# DIRECTIONS:
Among the records below, find the line that has "ωB97M(2)//PBE0-D3(BJ) gives the"; from there, give the lines again exactly, and stop after the line that has "HSE run on MnAg2GeS4".

[Stored data entries]

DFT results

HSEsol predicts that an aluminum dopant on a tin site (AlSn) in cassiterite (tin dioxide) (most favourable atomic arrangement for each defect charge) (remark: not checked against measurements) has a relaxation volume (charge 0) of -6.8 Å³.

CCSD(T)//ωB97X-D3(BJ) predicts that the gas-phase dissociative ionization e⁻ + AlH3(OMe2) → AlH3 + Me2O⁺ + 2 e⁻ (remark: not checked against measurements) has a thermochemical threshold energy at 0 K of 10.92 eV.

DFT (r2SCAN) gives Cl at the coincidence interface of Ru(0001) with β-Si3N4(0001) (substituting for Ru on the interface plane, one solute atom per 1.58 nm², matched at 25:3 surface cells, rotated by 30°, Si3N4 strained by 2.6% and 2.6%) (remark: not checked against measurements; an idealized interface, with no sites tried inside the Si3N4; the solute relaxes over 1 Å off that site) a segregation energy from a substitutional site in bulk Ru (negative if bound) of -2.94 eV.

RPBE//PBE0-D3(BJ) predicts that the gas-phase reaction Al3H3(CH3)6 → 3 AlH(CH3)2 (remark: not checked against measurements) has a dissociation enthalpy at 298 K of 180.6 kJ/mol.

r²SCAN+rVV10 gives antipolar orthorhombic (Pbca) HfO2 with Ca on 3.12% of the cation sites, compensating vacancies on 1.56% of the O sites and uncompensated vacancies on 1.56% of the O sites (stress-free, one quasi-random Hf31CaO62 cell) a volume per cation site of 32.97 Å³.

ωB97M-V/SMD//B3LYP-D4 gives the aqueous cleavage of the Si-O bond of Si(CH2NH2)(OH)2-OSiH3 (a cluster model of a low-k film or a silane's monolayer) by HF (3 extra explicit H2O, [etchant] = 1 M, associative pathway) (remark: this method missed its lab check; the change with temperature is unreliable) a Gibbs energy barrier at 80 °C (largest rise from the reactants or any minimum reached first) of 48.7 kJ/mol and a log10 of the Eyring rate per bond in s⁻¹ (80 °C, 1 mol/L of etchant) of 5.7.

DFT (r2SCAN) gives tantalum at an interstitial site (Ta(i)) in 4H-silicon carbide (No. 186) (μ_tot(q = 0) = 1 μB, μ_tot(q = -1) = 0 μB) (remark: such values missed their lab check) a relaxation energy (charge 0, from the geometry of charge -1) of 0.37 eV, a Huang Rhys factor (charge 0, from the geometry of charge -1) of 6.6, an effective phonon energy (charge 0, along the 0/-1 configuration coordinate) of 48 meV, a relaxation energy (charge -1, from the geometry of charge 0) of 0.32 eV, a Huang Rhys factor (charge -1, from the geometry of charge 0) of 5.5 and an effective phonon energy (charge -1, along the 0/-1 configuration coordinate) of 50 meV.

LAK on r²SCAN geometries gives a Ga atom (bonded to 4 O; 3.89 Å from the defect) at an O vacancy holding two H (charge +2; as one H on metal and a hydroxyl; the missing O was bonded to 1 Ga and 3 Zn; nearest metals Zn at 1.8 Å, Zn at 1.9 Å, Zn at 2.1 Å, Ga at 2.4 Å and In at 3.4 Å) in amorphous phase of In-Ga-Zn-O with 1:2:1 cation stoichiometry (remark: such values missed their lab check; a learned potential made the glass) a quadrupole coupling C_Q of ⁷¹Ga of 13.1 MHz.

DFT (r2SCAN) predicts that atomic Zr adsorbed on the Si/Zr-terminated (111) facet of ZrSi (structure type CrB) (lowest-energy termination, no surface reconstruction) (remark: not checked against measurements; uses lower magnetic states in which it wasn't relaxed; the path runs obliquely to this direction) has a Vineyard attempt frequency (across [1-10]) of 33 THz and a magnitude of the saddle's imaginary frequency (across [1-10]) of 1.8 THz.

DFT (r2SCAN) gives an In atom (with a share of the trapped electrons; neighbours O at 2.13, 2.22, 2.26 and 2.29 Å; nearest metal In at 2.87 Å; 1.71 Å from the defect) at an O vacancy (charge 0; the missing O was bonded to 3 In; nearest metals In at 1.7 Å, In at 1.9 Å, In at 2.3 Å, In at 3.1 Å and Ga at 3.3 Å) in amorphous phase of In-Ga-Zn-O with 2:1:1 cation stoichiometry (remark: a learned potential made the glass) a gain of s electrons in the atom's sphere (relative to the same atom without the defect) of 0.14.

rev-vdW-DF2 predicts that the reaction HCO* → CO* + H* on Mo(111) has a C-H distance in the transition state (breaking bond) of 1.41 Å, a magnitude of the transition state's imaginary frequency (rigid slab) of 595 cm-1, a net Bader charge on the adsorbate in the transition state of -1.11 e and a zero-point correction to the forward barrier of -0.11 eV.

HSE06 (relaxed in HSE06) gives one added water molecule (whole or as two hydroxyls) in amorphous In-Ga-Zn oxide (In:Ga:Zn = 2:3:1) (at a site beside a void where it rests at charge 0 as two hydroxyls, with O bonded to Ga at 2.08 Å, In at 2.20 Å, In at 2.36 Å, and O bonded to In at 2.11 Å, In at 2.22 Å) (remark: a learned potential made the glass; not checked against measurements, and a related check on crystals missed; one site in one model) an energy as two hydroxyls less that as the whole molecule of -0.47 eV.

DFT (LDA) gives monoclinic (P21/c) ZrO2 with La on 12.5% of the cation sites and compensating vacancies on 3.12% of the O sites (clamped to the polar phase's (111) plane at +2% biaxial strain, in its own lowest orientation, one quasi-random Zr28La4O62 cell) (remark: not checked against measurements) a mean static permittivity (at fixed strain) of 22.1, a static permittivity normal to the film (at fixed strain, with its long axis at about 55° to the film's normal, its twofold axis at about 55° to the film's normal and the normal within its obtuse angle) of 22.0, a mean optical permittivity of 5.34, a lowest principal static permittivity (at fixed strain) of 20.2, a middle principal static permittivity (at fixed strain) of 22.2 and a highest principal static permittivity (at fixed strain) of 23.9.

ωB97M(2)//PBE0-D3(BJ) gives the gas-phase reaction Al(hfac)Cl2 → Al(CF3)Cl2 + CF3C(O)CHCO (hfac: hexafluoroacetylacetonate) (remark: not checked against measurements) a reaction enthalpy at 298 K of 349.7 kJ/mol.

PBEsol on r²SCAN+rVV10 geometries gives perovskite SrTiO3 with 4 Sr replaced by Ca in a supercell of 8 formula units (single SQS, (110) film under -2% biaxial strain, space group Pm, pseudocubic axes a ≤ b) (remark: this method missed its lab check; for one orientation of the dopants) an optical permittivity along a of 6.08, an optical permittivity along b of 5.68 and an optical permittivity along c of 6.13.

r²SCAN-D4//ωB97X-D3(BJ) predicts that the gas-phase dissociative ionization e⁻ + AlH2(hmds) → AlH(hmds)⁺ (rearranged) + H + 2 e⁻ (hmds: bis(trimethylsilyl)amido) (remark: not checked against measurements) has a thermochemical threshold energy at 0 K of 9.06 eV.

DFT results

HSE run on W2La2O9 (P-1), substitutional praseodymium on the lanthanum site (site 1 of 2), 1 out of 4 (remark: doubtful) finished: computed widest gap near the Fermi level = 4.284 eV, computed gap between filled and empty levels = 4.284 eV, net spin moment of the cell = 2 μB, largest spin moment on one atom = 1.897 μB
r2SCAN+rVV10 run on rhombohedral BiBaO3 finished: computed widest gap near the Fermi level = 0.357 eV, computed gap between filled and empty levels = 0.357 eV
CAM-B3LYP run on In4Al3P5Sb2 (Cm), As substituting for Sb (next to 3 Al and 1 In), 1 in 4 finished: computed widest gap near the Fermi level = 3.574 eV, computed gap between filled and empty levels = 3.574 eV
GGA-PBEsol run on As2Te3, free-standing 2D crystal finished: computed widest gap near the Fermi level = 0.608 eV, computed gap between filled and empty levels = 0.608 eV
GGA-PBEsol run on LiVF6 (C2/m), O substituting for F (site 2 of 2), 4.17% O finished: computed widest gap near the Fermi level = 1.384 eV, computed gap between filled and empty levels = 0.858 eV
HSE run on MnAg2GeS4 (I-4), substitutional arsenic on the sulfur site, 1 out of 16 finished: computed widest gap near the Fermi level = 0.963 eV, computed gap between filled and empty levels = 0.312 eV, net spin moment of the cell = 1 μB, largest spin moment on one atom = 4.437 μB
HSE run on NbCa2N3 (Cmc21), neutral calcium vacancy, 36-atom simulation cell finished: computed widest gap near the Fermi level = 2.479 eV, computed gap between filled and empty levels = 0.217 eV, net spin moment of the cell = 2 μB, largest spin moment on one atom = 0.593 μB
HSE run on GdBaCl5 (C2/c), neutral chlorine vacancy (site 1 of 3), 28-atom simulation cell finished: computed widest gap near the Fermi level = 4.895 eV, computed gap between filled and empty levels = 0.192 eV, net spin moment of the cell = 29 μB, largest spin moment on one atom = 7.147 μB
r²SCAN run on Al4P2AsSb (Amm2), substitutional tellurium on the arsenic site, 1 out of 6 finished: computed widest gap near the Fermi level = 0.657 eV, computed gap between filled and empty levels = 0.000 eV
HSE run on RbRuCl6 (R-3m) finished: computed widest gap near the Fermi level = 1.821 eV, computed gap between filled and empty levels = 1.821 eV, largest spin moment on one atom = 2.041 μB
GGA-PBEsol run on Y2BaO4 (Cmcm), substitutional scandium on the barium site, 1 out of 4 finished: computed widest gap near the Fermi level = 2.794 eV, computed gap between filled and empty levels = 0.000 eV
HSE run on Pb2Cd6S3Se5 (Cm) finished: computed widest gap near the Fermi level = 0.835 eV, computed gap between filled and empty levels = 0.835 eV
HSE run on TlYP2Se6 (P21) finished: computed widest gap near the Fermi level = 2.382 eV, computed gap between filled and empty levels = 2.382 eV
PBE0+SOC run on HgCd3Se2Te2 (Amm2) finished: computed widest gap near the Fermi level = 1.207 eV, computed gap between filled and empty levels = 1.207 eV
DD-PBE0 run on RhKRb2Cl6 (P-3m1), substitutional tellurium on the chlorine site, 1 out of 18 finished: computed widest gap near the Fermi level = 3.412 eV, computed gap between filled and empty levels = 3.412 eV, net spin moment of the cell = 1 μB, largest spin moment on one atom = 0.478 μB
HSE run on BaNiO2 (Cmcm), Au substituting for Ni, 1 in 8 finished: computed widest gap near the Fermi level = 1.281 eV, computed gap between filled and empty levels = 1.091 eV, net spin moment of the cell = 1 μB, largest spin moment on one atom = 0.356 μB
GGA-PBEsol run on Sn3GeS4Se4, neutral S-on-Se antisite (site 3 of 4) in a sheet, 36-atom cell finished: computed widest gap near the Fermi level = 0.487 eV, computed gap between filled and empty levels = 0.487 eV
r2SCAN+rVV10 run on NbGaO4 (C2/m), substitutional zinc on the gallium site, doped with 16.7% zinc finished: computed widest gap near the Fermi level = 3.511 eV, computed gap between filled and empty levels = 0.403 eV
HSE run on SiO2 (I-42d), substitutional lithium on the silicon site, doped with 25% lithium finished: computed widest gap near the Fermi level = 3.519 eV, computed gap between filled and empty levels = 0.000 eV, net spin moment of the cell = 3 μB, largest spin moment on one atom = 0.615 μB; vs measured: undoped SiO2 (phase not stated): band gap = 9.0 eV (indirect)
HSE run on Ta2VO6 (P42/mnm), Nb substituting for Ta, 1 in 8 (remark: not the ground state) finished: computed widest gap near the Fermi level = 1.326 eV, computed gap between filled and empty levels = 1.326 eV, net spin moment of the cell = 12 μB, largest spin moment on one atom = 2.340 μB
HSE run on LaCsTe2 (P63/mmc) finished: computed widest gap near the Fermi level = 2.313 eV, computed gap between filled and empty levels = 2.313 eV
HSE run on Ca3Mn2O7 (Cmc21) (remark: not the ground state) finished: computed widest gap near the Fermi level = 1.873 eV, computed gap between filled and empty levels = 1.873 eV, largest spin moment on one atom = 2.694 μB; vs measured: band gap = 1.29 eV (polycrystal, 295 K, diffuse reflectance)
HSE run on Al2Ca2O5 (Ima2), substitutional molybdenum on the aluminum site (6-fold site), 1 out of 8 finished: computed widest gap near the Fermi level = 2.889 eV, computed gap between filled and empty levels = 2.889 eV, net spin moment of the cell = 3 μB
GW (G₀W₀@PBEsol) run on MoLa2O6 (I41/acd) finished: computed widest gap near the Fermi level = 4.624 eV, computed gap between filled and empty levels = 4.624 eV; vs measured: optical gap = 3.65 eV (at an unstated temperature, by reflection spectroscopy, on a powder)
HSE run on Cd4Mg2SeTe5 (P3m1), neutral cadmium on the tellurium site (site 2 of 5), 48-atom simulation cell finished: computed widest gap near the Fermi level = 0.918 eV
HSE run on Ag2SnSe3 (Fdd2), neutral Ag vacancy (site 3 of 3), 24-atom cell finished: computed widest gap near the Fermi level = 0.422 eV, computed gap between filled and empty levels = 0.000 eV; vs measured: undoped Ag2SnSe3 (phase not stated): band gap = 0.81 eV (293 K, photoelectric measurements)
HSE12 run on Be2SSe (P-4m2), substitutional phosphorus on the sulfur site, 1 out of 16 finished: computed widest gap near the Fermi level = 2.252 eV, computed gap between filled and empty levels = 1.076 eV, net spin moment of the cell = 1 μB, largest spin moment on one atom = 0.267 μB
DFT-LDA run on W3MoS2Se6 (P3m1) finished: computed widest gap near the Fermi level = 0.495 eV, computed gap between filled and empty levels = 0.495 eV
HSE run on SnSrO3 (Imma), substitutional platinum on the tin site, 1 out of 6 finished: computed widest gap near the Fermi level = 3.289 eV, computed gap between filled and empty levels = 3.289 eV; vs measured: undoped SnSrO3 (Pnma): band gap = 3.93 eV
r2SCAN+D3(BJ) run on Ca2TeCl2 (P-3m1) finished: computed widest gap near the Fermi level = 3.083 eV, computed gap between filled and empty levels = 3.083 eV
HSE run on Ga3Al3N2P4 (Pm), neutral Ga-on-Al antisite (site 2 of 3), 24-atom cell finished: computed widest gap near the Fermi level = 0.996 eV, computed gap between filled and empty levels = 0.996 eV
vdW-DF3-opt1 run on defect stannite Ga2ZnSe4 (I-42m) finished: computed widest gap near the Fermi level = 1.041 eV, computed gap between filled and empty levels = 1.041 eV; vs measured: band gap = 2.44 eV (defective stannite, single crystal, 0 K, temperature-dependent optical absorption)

# SOLVED PROBLEM:
ωB97M(2)//PBE0-D3(BJ) gives the gas-phase reaction Al(hfac)Cl2 → Al(CF3)Cl2 + CF3C(O)CHCO (hfac: hexafluoroacetylacetonate) (remark: not checked against measurements) a reaction enthalpy at 298 K of 349.7 kJ/mol.

PBEsol on r²SCAN+rVV10 geometries gives perovskite SrTiO3 with 4 Sr replaced by Ca in a supercell of 8 formula units (single SQS, (110) film under -2% biaxial strain, space group Pm, pseudocubic axes a ≤ b) (remark: this method missed its lab check; for one orientation of the dopants) an optical permittivity along a of 6.08, an optical permittivity along b of 5.68 and an optical permittivity along c of 6.13.

r²SCAN-D4//ωB97X-D3(BJ) predicts that the gas-phase dissociative ionization e⁻ + AlH2(hmds) → AlH(hmds)⁺ (rearranged) + H + 2 e⁻ (hmds: bis(trimethylsilyl)amido) (remark: not checked against measurements) has a thermochemical threshold energy at 0 K of 9.06 eV.

DFT results

HSE run on W2La2O9 (P-1), substitutional praseodymium on the lanthanum site (site 1 of 2), 1 out of 4 (remark: doubtful) finished: computed widest gap near the Fermi level = 4.284 eV, computed gap between filled and empty levels = 4.284 eV, net spin moment of the cell = 2 μB, largest spin moment on one atom = 1.897 μB
r2SCAN+rVV10 run on rhombohedral BiBaO3 finished: computed widest gap near the Fermi level = 0.357 eV, computed gap between filled and empty levels = 0.357 eV
CAM-B3LYP run on In4Al3P5Sb2 (Cm), As substituting for Sb (next to 3 Al and 1 In), 1 in 4 finished: computed widest gap near the Fermi level = 3.574 eV, computed gap between filled and empty levels = 3.574 eV
GGA-PBEsol run on As2Te3, free-standing 2D crystal finished: computed widest gap near the Fermi level = 0.608 eV, computed gap between filled and empty levels = 0.608 eV
GGA-PBEsol run on LiVF6 (C2/m), O substituting for F (site 2 of 2), 4.17% O finished: computed widest gap near the Fermi level = 1.384 eV, computed gap between filled and empty levels = 0.858 eV
HSE run on MnAg2GeS4 (I-4), substitutional arsenic on the sulfur site, 1 out of 16 finished: computed widest gap near the Fermi level = 0.963 eV, computed gap between filled and empty levels = 0.312 eV, net spin moment of the cell = 1 μB, largest spin moment on one atom = 4.437 μB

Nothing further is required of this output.